Nearly 1.5m small businesses fear closure as FSB calls for rate cut

Nearly 1.5m small businesses in the UK may be forced to shut their doors if the current economic downturn continues, according to research from the Federation of Small Businesses (FSB), which this week has called for a 1% cut in interest rates.

The appeal comes as the Bank of England’s Monetary Policy Committee (MPC) holds its monthly meeting tomorrow (5 November).

A third of the 4,633 respondents in the FSB poll said they expected to close if the current credit crisis continues.

Nearly three-quarters (68%) of FSB members put their weight behind backing interest rate cuts, while more than half (54%) of businesses said they had experienced a drop in trade over the last two months.

With unemployment figures set to rise, around a fifth of respondents said they had already reduced staff levels, while 32% said they were considering doing so.

John Wright, national chairman of the FSB, said the results "show how serious things have become for small businesses owners".

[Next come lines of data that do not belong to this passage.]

Relaxed surfaces of TaSiIr (F-43m)

Miller indices refer to the conventional cell with roughly a = 5.9 Å. A slab's termination, or an adsorbate's site, needn't be the most stable one. Unless it was free, the lattice is the bulk crystal's, which may come from another functional.

A (111) slab (5 Ir, 5 Si and 5 Ta atoms), relaxed in r2SCAN+rVV10 with the first 7 atoms held:
15
Lattice="4.1753 0 0 -2.0876 3.6159 0 0 0 30.241" pbc="T T F"
Ir 0 0 11.711
Ta 0 2.411 12.564
Si 0 0 14.268
Ir 0 2.411 15.12
Ta 2.088 1.205 15.973
Si 0 2.411 17.677
Ir 2.088 1.205 18.53
Si 0 2.411 7.782
Ir 2.088 1.205 8.37
Ta 0 0 9.128
Si 2.088 1.205 10.868
Ta 0 0 19.361
Si 2.088 1.205 21.117
Ir 0 0 21.922
Ta 0 2.411 22.729

A (110) slab (7 Ir, 7 Si and 7 Ta atoms), relaxed in r2SCAN+rVV10:
21
Lattice="4.1753 0 0 0 5.9048 0 0 0 27.4259" pbc="T T F"
Ta 0 5.805 7.414
Si 0 2.819 7.548
Ir 2.088 1.388 7.59
Ta 2.088 2.996 9.518
Ir 0 4.492 9.539
Si 2.088 0.021 9.551
Ta 0 0.048 11.627
Ir 2.088 1.517 11.625
Si 0 2.991 11.631
Si 2.088 0.042 13.713
Ta 2.088 2.998 13.713
Ir 0 4.475 13.713
Ta 0 0.048 15.799
Ir 2.088 1.517 15.801
Si 0 2.991 15.795
Si 2.088 0.021 17.875
Ta 2.088 2.996 17.908
Ir 0 4.492 17.887
Ir 2.088 1.388 19.836
Si 0 2.819 19.878
Ta 0 5.805 20.012

A (331) slab (10 Ir, 10 Si and 10 Ta atoms), relaxed in r2SCAN+rVV10 with the first 12 atoms held:
30
Lattice="4.1753 0 0 2.0876 9.0998 0 0 0 27.7691" pbc="T T F"
Si 4.175 3.832 11.514
Ir 2.088 2.395 11.853
Ta 4.175 0.958 12.191
Si 2.088 7.184 12.869
Ir 4.175 5.747 13.207
Ta 2.088 4.31 13.546
Si 2.088 1.437 14.223
Ir 0 0 14.562
Ta 4.175 7.663 14.901
Si 4.175 4.789 15.578
Ir 2.088 3.353 15.917
Ta 4.175 1.916 16.255
Si 4.175 2.538 7.814
Ir 2.088 1.257 7.992
Ta 2.088 8.868 8.147
Si 2.088 6.136 8.896
Ir 4.176 4.751 9.171
Ta 2.088 3.331 9.423
Si 2.088 0.431 10.215
Ir 2.088 8.139 10.523
Ta 4.175 6.686 10.825
Si 2.087 8.17 16.957
Ir 4.175 6.76 17.262
Ta 2.087 5.305 17.577
Si 2.087 2.333 18.308
Ir 4.175 0.934 18.648
Ta 4.175 8.555 19.015
Si 4.175 5.638 19.587
Ir 2.087 4.22 19.817
Ta 4.174 2.875 20.279

A (311) slab (18 Ir, 18 Si and 18 Ta atoms), relaxed in r2SCAN+rVV10 with the first 24 atoms held:
54
Lattice="7.2318 0 0 2.4106 7.9951 0 0 0 30.9231" pbc="T T F"
Ta 1.205 1.817 12.346
Ta 2.411 5.815 12.346
Ir 6.027 2.544 12.791
Ir 7.232 6.541 12.791
Si 3.616 3.271 13.236
Si 4.821 7.268 13.236
Ta 4.821 0.727 14.126
Ta 6.027 4.724 14.126
Ir 2.411 1.454 14.571
Ir 3.616 5.451 14.571
Si 7.232 2.18 15.016
Si 8.437 6.178 15.016
Ta 2.411 3.634 15.907
Ta 3.616 7.632 15.907
Ir 6.027 0.363 16.352
Ir 7.232 4.361 16.352
Si 3.616 1.09 16.797
Si 4.821 5.088 16.797
Ta 6.027 2.544 17.687
Ta 7.232 6.541 17.687
Ir 3.616 3.271 18.132
Ir 4.821 7.268 18.132
Si 0 0 18.577
Si 1.205 3.998 18.577
Ir 1.345 1.755 7.759
Si 6.42 2.426 8.328
Si 7.47 6.47 8.263
Ta 1.438 4.18 8.722
Ta 2.486 7.717 8.732
Ir 4.95 0.697 9.303
Ir 6.193 4.664 9.299
Si 3.732 5.416 9.64
Si 2.538 1.415 9.734
Ta 4.826 2.915 10.548
Ta 6.011 6.896 10.565
Ir 2.414 3.644 11.009
Ir 3.606 7.624 11.017
Si 6.041 0.358 11.464
Si 7.255 4.354 11.467
Ta 2.434 1.437 19.471
Ta 3.612 5.461 19.455
Ir 7.241 2.163 19.896
Ir 8.432 6.2 19.909
Si 4.873 2.867 20.353
Si 6.071 6.916 20.391
Ta 7.252 4.345 21.242
Ta 6.236 0.305 21.386
Ir 4.834 5.08 21.644
Ir 3.703 1.077 21.674
Si 1.219 1.82 22.111
Si 2.385 5.82 22.143
Ta 4.436 7.397 22.645
Ta 3.673 3.251 22.893
Ir 1.367 3.929 23.282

He said the Bank of England’s MPC needed to send out the right message by cutting interest rates by 1%.

"We don’t want to head the way of the early 90s when 1,000 small businesses a week were collapsing. This can be prevented if the banks relent and release money and consumers start to spend a bit more. All this is reliant on that cut in interest rates," he added.

The FSB findings emerge as the UK's manufacturing sector contracted for the sixth month in a row.